Here is an example of how the Double Irish-Dutch Sandwich exploits these loopholes (note: enlarge illustration to click through slide show):

  1. A U.S. company licenses Ecommerce merchandise (downloadable books, music, apps)1 to an Irish subsidiary (IP Holder) with its managers located in a tax haven, thus shifting IP Holder’s tax residence to the tax haven.
  2. IP Holder then licenses the rights to sell the merchandise to a Dutch company (Dutch), wholly-owned by IP Holder.
  3. Dutch then sub-licenses the rights to sell the merchandise to Irish another wholly-owned subsidiary of IP Holder (IP Seller) with a tax residence and employees located in Ireland.
  4. IP Seller then sells the merchandise in every country except the U.S. IP.
  5. Seller receives revenues nominally taxable in Ireland, but then pays almost all the revenue to Dutch as tax-deductible royalty payments.
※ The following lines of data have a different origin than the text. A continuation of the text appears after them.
Estimates, from a fitted model

ML-estimated θ_D [K]
Er-Al-Ag-Au compound ErAl4Ag12Au11: 191
Sr2MnZn2P2O2: 290
La-Zr-Rh compound LaZr2Rh2: 186
Ho-Au-Fe compound HoAuFe4: 309
Re-Lu compound Re7Lu3: 245
ZrIrAs: 316
molybdenum rhenium silicide Mo2.7Re2.3Si3 (I4/mcm, No. 140): 379
manganese rhodium iridium boride Mn2.66Rh4.95Ir0.05B2: 355
CuSnGeP3: 361
AgTe2: 167
SmSiAs: 345
neodymium iron copper oxide NdFe2CuO5: 425
cadmium silicide Cd2Si: 273
SrGa4Ge12: 270
HfTaMnAlZn (Im-3m, No. 229): 313
Ho-Zr-Sn compound HoZr6Sn6: 319
terbium gadolinium silicide Tb2GdSi2: 295
In-Ni-Pt compound In2Ni1.8Pt1.2: 268
CrTeS: 276
ZrAs1.344P0.056Se0.5: 354
Ca-Ga-Pd compound CaGa2Pd2: 234
V-Nb compound V0.68Nb0.32 (Im-3m, No. 229): 319
EuS0.1Au0.9Sb: 181
CrAs2Ru2: 320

The small profit remaining is taxed by Ireland at 12.5%. Because the royalty payment was made to the Dutch subsidiary, located in the Netherlands and a country within the EEC, there is no withholding tax imposed by Ireland.
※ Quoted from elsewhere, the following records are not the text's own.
* amorphous B33Na31Si24H12 oxide: ML-DFT-r2SCAN (remark: a learned potential made the glass) static dielectric constant ε_0 5.26
* Al0.875In0.125P/AlSb0.625P0.375 on InP(110): ML-HSE06+SOC (remark: this method failed a lab check) VBO (In0.125Al0.875P − AlP0.375Sb0.625) -0.66 eV
* a-Te-Se-Sb-Si (18 at.% Se, 17 at.% Sb and 15 at.% Si, balance Te): ML-r2SCAN+D3 (remark: a learned potential made the glass) energy of formation -0.07 eV atom⁻¹
* a-Te-S-Sb-Ge (35 at.% S, 6 at.% Sb and 4 at.% Ge, balance Te): ML-r2SCAN+D3 (remark: a learned potential made the glass) energy of formation 0.03 eV atom⁻¹
* amorphous Ti-doped GeO2 (15 cation % Ti): ML-DFT-HSE06 (remark: a learned potential made the glass) predicted bandgap with tail states 4.83 eV
* a-MgZrSiON (40.8 at.% Mg, 3.8 at.% Zr, 2.8 at.% Si, 49.4 at.% O and 3.2 at.% N): ML-DFT-r2SCAN (remark: a learned potential made the glass) static dielectric constant ε_0 11.2
* ScMg4In5 [P4/mmm]: ML-DFT-r2SCAN Drude plasma frequency 6.29 eV
* a-Se-Sb-Si (26 at.% Sb and 12 at.% Si, balance Se): ML-r2SCAN+rVV10 (remark: a learned potential made the glass) Young's modulus (Y) 16.0 GPa
* NbCrN on GaN(000-1): ML-r2SCAN with HSE06 band edges (remark: this method failed a lab check) Schottky barrier to the conduction band 0.89 eV
* amorphous lanthanum hafnium lead oxide (La0.6Hf0.3Pb0.1O1.6): ML-r2SCAN+rVV10 (remark: a learned potential made the glass) formation energy E_f -3.53 eV atom⁻¹
* Cs2ZnF4 [I4/mmm, No. 139]: ML-HSEsol (remark: without LO-TO splitting) maximum zone-center phonon frequency (no LO-TO splitting) 379 1/cm
* ZnCd3Si2P2S10 [C2/m], (11-1) surface, from the bulk band edges: ML-DFT-HSE06 valence band maximum below the vacuum level 6.30 eV
* Co5Ta7N12 [C2/m, No. 12]: ML-DFT-r2SCAN ΔE_f -0.80 eV atom⁻¹
* ZrOSe [P4/nmm, No. 129]: ML-DFT-r2SCAN B_0 140 GPa
* Ba2ZnAs2 [Ibam, No. 72], Zn_{i} diffusion, ion charge: 2, path: the easiest: ML-HSE06 on a learned potential's paths migration energy barrier 0.77 eV
* H12C11N16 [P-3m1, No. 164]: ML-r2SCAN+rVV10 shear modulus 7.3 GPa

MnGaTaO5 [Pbam, #55] by ML-r2SCAN+U => estimated band gap 2.36 eV
Mg6Zr2Si [I4/mmm, #139] by ML-r2SCAN+rVV10 => estimated band gap 0.00 eV
SrNi2SnSi [P4/nmm] by ML-DFT-r2SCAN => estimated band gap 0.00 eV
HfFe2Rh [P4/mmm, #123] by ML-DFT-r2SCAN => estimated band gap 0.00 eV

  6. The Netherlands imposes a miniscule fee on the royalty income, and the income is then transferred to IP Holder in Bermuda (or other tax haven). Generally, the tax amount is negotiated with the Netherlands tax authorities.
  7. The profits are received in Bermuda, a tax-haven that imposes no income tax. The funds can be reinvested and grow tax-free, and will not be taxed by the U.S. until the money is actually sent back to the U.S. parent company.
  8. Often, the tax-haven company will have the legal status of an unlimited liability company, which means that the Irish companies are not required to disclose financial information, thereby shrouding their operations in secrecy, even though the company is incorporated in Ireland.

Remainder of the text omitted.